Currently there is a sense that the buzzwords of careful, considerate food production and consumption slow, local, sustainable-are gradually filtering into the consciousness of fashion. In the future it's entirely plausible that designer brands will choose to redefine themselves to match new aspirations, that I Will Make You Look Rich/Sexy/Cool will be supplanted. And balancing the desire for some unabashed luxury with the feeling that you are maintaining the standards you live by looks like it is going to be easier. In the past, clothes with a conscience made you look, at worst, like some crazy survivalist, or, at best, ready to spend every waking hour practicing Ashtanga yoga. Now they've turned sophisticated.
At the recent New York spring 2008 collections, Behnaz Sarafpour did some distinctly noncrunchy and very elegant full skirts in jungle-print organic cotton. The audience at Donna Karan's show could exit left from her Greenwich Street studio and head straight into Urban Zen, a store where Karan, as well as designers like Lainey Keogh, has come up with limited-edition artisanal pieces that will benefit children's educational charities. Lutz & Patmos collaborated with leather-goods makers Billy Kirk on sturdy, hip, and, yes, luxurious belts, hand-tooled by an Amish community in Pennsylvania, that take a few weeks to make. Likewise, it can take up to 20 days to produce the exquisite crocheted knitwear the duo has outsourced to women's collectives in Bolivia, which allows the women to maintain their craft techniques while being able to stay at home to care for their children. "It's the fashion equivalent of planting a tree to make up for your carbon footprint," Tina Lutz says.

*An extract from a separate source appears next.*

With r2SCAN+rVV10 shifted to the HSE06 gap, we obtain for NH4Be2(BO3)F2 (space group R3) a n_⊥c (λ = 589 nm) of 1.50 and a refractive index at 589 nm for light polarized along c of 1.46. With r2SCAN shifted to the HSE06 gap, we obtain for NpKRb2F6 (space group P2_1/c, #14) a 589 nm refractive index for polarization 15° off the c-axis of 1.46, a refractive index for 589 nm light polarised parallel to the b-axis of 1.46 and a RI at 589 nm (vibration direction 49° from a) of 1.50. With r2SCAN shifted to the HSE06 gap, we obtain for V9S8 (space group P1, #1) a 589 nm refractive index for polarization 9° off the c-axis of 3.82, a RI at 589 nm (vibration direction 31° from a) of 3.81 and a refractive index for 589 nm light polarised at an angle of 40° to the b-axis of 3.90. Calculations on Ca3UO6 (space group P21/c) with r2SCAN shifted to the HSE06 gap yield a 589 nm refractive index for polarization 15° off the c-axis of 1.95, a refractive index for 589 nm light polarised parallel to the b-axis of 1.96 and a RI at 589 nm (vibration direction 19° from a) of 1.98. Calculations on Pb2Cu(OH)2Cl3 (space group I41/acd) with r2SCAN shifted to the HSE06 gap+SOC yield a n_⊥c (λ = 589 nm) of 2.12 and a refractive index at 589 nm for light polarized along c of 2.13. With r2SCAN shifted to the HSE06 gap, we obtain for Y2TbLi3Se6 (space group C2/m, #12) a refractive index at 589 nm normal to the ab plane of 2.53, an a-axis refractive index at 589 nm of 2.67 and a refractive index for 589 nm light polarised parallel to the b-axis of 2.67. With r2SCAN+rVV10 shifted to the HSE06 gap, we obtain for Bi2Ba3O (space group Pbam, #55) an a-axis refractive index at 589 nm of 3.36, a refractive index for 589 nm light polarised parallel to the b-axis of 3.47 and a refractive index at 589 nm for light polarized along c of 3.22. Calculations on IrCdTlH6 (space group P312) with r2SCAN shifted to the HSE06 gap+SOC yield a n_⊥c (λ = 589 nm) of 2.47 and a refractive index at 589 nm for light polarized along c of 2.53. With r2SCAN+rVV10 shifted to the HSE06 gap, we obtain for C9H20ClO3PV (space group P-1) a 589 nm refractive index for polarization 15° off the c-axis of 1.63, a RI at 589 nm (vibration direction 40° from a) of 1.64 and a refractive index for 589 nm light polarised at an angle of 47° to the b-axis of 1.68. With r2SCAN shifted to the HSE06 gap, we obtain for ReNa4O5 (space group P-1, #2) a 589 nm refractive index for polarization 36° off the c-axis of 1.20, a refractive index for 589 nm light polarised at an angle of 14° to the b-axis of 1.84 and a RI at 589 nm (vibration direction 26° from a) of 1.93. Calculations on UBr2Cl (space group Cmcm, #63) with r2SCAN+rVV10 shifted to the HSE06 gap yield an a-axis refractive index at 589 nm of 3.03, a refractive index for 589 nm light polarised parallel to the b-axis of 2.01 and a refractive index at 589 nm for light polarized along c of 2.22. Calculations on PuI2F (space group R3m, #160) with r2SCAN+rVV10 shifted to the HSE06 gap yield a n_⊥c (λ = 589 nm) of 2.17 and a refractive index at 589 nm for light polarized along c of 2.18. With r2SCAN+rVV10 shifted to the HSE06 gap, we obtain for PaKCs2S4 (space group P2/m, #10) a RI at 589 nm (vibration direction 48° from a) of 2.07, a refractive index for 589 nm light polarised parallel to the b-axis of 2.24 and a 589 nm refractive index for polarization 31° off the c-axis of 2.30. Calculations on C7H6Cl2OS (space group P2_12_12_1, #19) with r2SCAN+rVV10 shifted to the HSE06 gap yield an a-axis refractive index at 589 nm of 1.77, a refractive index for 589 nm light polarised parallel to the b-axis of 1.82 and a refractive index at 589 nm for light polarized along c of 1.91. Calculations on RuRb5O4F2 (space group Amm2, #38) with r2SCAN shifted to the HSE06 gap yield an a-axis refractive index at 589 nm of 1.71, a refractive index for 589 nm light polarised parallel to the b-axis of 1.71 and a refractive index at 589 nm for light polarized along c of 1.70. Calculations on PtAgNa2O4 (space group P2/m, #10) with r2SCAN shifted to the HSE06 gap yield a refractive index for 589 nm light polarised at an angle of 18° to the b-axis of 2.05, a 589 nm refractive index for polarization 28° off the c-axis of 2.23 and a RI at 589 nm (vibration direction 8° from a) of 1.80.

"There's a real desire to have something that is made with care," says Jane Shepherdson, the former brand director of Topshop, who has, since she left, worked on a clothes- recycling project for Oxfam and an ecofashion project called People Tree. "Mass consumerism isn't fun anymore." No one recognizes this more than Los Angeles_-based designer Christina Kim of Dosa, who has long successfully negotiated tricky concerns producing her label. Her most recent and inspired innovation is recycling the remnants from one season, Kashmiri pashminas, say, for "new" fabrics for the next. "I asked myself," Kim says, " 'How can I make a story that continues?' Referencing the past, while giving it a future." That's one way to seek a sense of constancy while participating in the giddy whirlwind changes of fashion. The other is to sit out every new passing whim and fancy, especially challenging in these days of global trends. Recently, Woroniecka took a call from a friend in Paris. She'd observed girl after girl in natty blazers and skinny jeans and pretty flats, strolling up and down Boulevard St.-Germain. "Aleksandra, they're all dressed like you!" she told her, referring to the uniform the stylist has worn continually for the past few years. "It's OK," Woroniecka replied. "I'm not going to change now."